The Australian tech sector is rarely short on ambition, but every so often a claim emerges that forces the market to pause and reassess the rules entirely.
That appears to be the case with FortifAI Limited, which says it has achieved a breakthrough in how data is processed for artificial intelligence systems, benchmarking its Nol8 engine against Google’s widely used RE2 software.
The result is striking. Under high-complexity AI workloads, FortifAI reports a throughput of 1,500 megabytes per second, while RE2 drops to just 0.007 MB/s under extreme conditions.
That is the difference between a highway flowing freely and one completely gridlocked.
Shares in FortifAI rose 25% to $0.50 by early afternoon trade, extending a remarkable 12-month gain of more than 1,700%.

FTI Stock Index | Source: MarketIndex
The company’s market capitalisation now sits at approximately $154 million, still modest by global tech standards, but the scale of the claim is anything but.
For context, RE2 is not just another piece of software. It is considered the global benchmark for safe and efficient data pattern matching, used across modern infrastructure systems.
That is precisely why FortifAI chose it.
As Nol8 co-founder and CTO Alon Rashelbach explained, “The purpose of this benchmark was simple: to put our technology against the best available software standard and let the results speak for themselves.”
At the heart of the announcement is a shift in architecture.
Traditional data systems rely on CPUs, which process tasks sequentially. As workloads grow more complex, performance slows.
FortifAI’s Nol8 engine instead uses FPGA hardware, allowing it to process multiple streams of data simultaneously.
The result is consistent speed, regardless of how demanding the task becomes.
Rashelbach said, “The scalability ceiling that has constrained AI data infrastructure is not a software problem.

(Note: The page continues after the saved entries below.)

DFT results

compound  symmetry  system  method  result
YRu2Si2  I4/mmm  neutral Ru vacancy, 25-atom cell  GGA-PBEsol  density of electronic states g(E) within roughly 0.4 eV on either side of the Fermi level 0.556 states/eV per atom
TaNbW2S8  -  sheet  r²SCAN  density of electronic states g(E) within roughly 0.4 eV on either side of the Fermi level 0.374 states/eV per atom
Fe2CoPd  P4/mmm  -  r²SCAN  density of electronic states g(E) within roughly 0.4 eV on either side of the Fermi level 0.544 states/eV per atom; spin polarisation near the Fermi level -56.39 %; largest atomic spin magnetic moment 3.179 μB
triclinic Hf3N4Ti  P-1  point defect Mo_Hf (site 2 of 2), +1.5% biaxial strain in the (010) plane (cubic {110}), 1 in 12 substituted  r²SCAN  density of electronic states g(E) within roughly 0.4 eV on either side of the Fermi level 0.372 states/eV per atom
monoclinic Ge3Ni2Pt2Si  Pm  -  r2SCAN+rVV10  density of electronic states g(E) within roughly 0.4 eV on either side of the Fermi level 0.317 states/eV per atom
A15 Mo3Si  Pm-3n  As substituting for Si, 1 in 8  GGA-PBE  density of electronic states g(E) within roughly 0.4 eV on either side of the Fermi level 0.492 states/eV per atom
monoclinic GeSiW  Cm  -  GGA-PBE  density of electronic states g(E) within roughly 0.4 eV on either side of the Fermi level 0.211 states/eV per atom
rhombohedral CaLi4MgSi2  R3m  point defect Ca_Li^× (next to 3 Li and 3 Si), periodic cell with 32 atoms  r²SCAN  density of electronic states g(E) within roughly 0.4 eV on either side of the Fermi level 0.144 states/eV per atom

It is an architectural one. Nol8 solves it at the hardware level.”
This distinction matters more than it might first appear.
AI systems are no longer batch-processing tools. They operate continuously, making decisions in real time. A slowdown is not just inconvenient, it can break the system entirely.

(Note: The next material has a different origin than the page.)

First-principles data

amorphous InGaZnO4 (cooled at 270 K/ps), O atom (bonded to 3 In and 2 Zn; 2.92 Å from the defect) at an O vacancy holding one H (charge +1; as H on metal; the missing O was bonded to 2 In and 2 Zn; nearest metals Zn at 2.0 Å, Zn at 2.0 Å, In at 2.1 Å, Zn at 3.2 Å and Ga at 3.3 Å) by DFT (r2SCAN) (remark: such values missed their lab check; a learned potential made the glass; includes a lasting rearrangement of the glass) -> ¹⁷O NMR quadrupolar coupling parameter C_Q -1.24 MHz, quadrupolar asymmetry parameter ηQ 0.88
Simulation summary

Crystal	Space group	Functional	Cell volume per atom [Å3/atom]
Li2InGaSe4	I-4	GGA-PBEsol	24.4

Much of the benchmarking focuses on what engineers call “P99” performance.
This refers to the most extreme 1% of operating conditions, similar to a Black Friday surge in online traffic.

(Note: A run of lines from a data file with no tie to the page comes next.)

Simulation summary

Within DFT-PBEsol, the (110) surface of HfZrAg (space group P4/mmm) (4.5 Å film) is found to have a specific surface energy of 1.84 J/m2.
A (100) slab of MgAg2GeS4 (space group I-4) (11.3 Å thick film) was studied in PET-OMat-S (machine-learned potential), where its specific surface energy equals 0.49 J/m2.
Within DFT-r2SCAN, a (010) slab of YSc5S6 (space group C2/m) (5.5 Å thick film) is found to have a specific surface energy of 1.09 J/m2.
A (10-10) slab of Y3Pt2AgIn3 (space group P-62m) (13.3 Å thick film) was studied in r2SCAN+rVV10+SOC, where its specific surface energy equals 1.65 J/m2.
Within DFT-r2SCAN, the (100) surface of K3Na2I5 (space group Immm) (9.5 Å film) is found to have a specific surface energy of 0.21 J/m2.
A (11-20) slab of RbCrVCl6 (space group P312) (9.3 Å thick film) was studied in DFT-PBEsol, where its specific surface energy equals 0.30 J/m2.
Within PET-MAD-S 1.6 (machine-learned potential), a (11-20) slab of Ag3Al4 (space group R-3m) (5.9 Å thick film) (remark: doubtful: the cells may differ in a second way, such as a distortion that only some of them made, so their differences needn't come from the stated change) is found to have a specific surface energy of 0.98 J/m2.
Within TM, a (010) slab of PtSi2 (space group Pnnm) (12.0 Å thick film) (remark: doubtful: it includes the strain energy of another functional's geometry) is found to have a specific surface energy of 1.64 J/m2.
A (10-10) slab of LuPdAl (space group P-62m) (18.6 Å thick film) was studied in DFT-PBEsol, where its specific surface energy equals 1.73 J/m2.
Within DFT-PBEsol, the (001) surface of MgLaSn (space group I4/mmm) (8.2 Å film) is found to have a specific surface energy of 0.64 J/m2.
Within DFT-HSE06, the (100) surface of Ta4CoSi (space group I422) (12.2 Å film) (remark: doubtful: it includes the strain energy of another functional's geometry) is found to have a specific surface energy of 3.30 J/m2.
A (010) slab of PdAuBi4 (space group P21/c) (10.2 Å thick film) was studied in PET-OMat-S (machine-learned potential), where its specific surface energy equals 0.29 J/m2.
Within DFT-PBEsol, the (100) surface of LaRhPdSi2 (space group I-4m2) (4.1 Å film) is found to have a specific surface energy of 1.59 J/m2.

In these scenarios, RE2’s throughput collapses. Nol8’s does not.
It remains flat at 1,500 MB/s across all complexity tiers, from simple filtering tasks to advanced AI data classification involving more than 6,000 rules.
This consistency is what separates a theoretical improvement from an enterprise-ready solution.
As Rashelbach put it, “What we are seeing in these results is the practical consequence of a genuine architectural breakthrough.”
Behind the technical detail sits a much larger trend.
Global data volumes are expected to surge from 334 zettabytes in 2025 to more than 19,000 zettabytes by 2035, according to company data.
Crucially, around 90% of that data will be unstructured.
This is the hardest type of data to process, requiring filtering, classification, and routing before it even reaches an AI model.
That gap is what FortifAI calls the “AI Data Plane.”
It is effectively the infrastructure layer between raw data and AI decision-making.
While much of the industry’s attention has focused on models like large language systems, the underlying data pipelines have quietly become a bottleneck.
FortifAI’s pitch is that it has solved that bottleneck.
There is also an economic angle that extends beyond performance metrics.
Today, many enterprises handle complex workloads by scaling horizontally, adding more CPUs to share the load.
This approach is expensive and energy-intensive.
If FortifAI’s claims hold, a single FPGA-based system could replace thousands of traditional processors.
That would reduce not only hardware costs but also power consumption and cooling requirements, a growing concern for data centres globally.
In that sense, the story shifts from speed to efficiency.
For now, the results remain company-led benchmarks, and the next milestone will be external validation.
FortifAI is targeting the release of an enterprise-ready benchmarking engine by June 2026, which will allow customers and partners to test the technology independently.
Further testing is also underway to quantify how these performance gains translate into real-world infrastructure savings.
The company has made it clear that the current results represent only a portion of Nol8’s full capability.
The narrative is hard to ignore.
A small ASX-listed firm is claiming to outperform one of the world’s most established technology standards by a margin that, if proven, could redefine how AI systems are built.
Whether Nol8 ultimately delivers at scale remains to be seen.
But the broader signal is already clear.
As AI systems grow more autonomous and data-intensive, the infrastructure behind them is becoming just as important as the models themselves.
And in that race, FortifAI is positioning itself not just as a participant, but as a disruptor.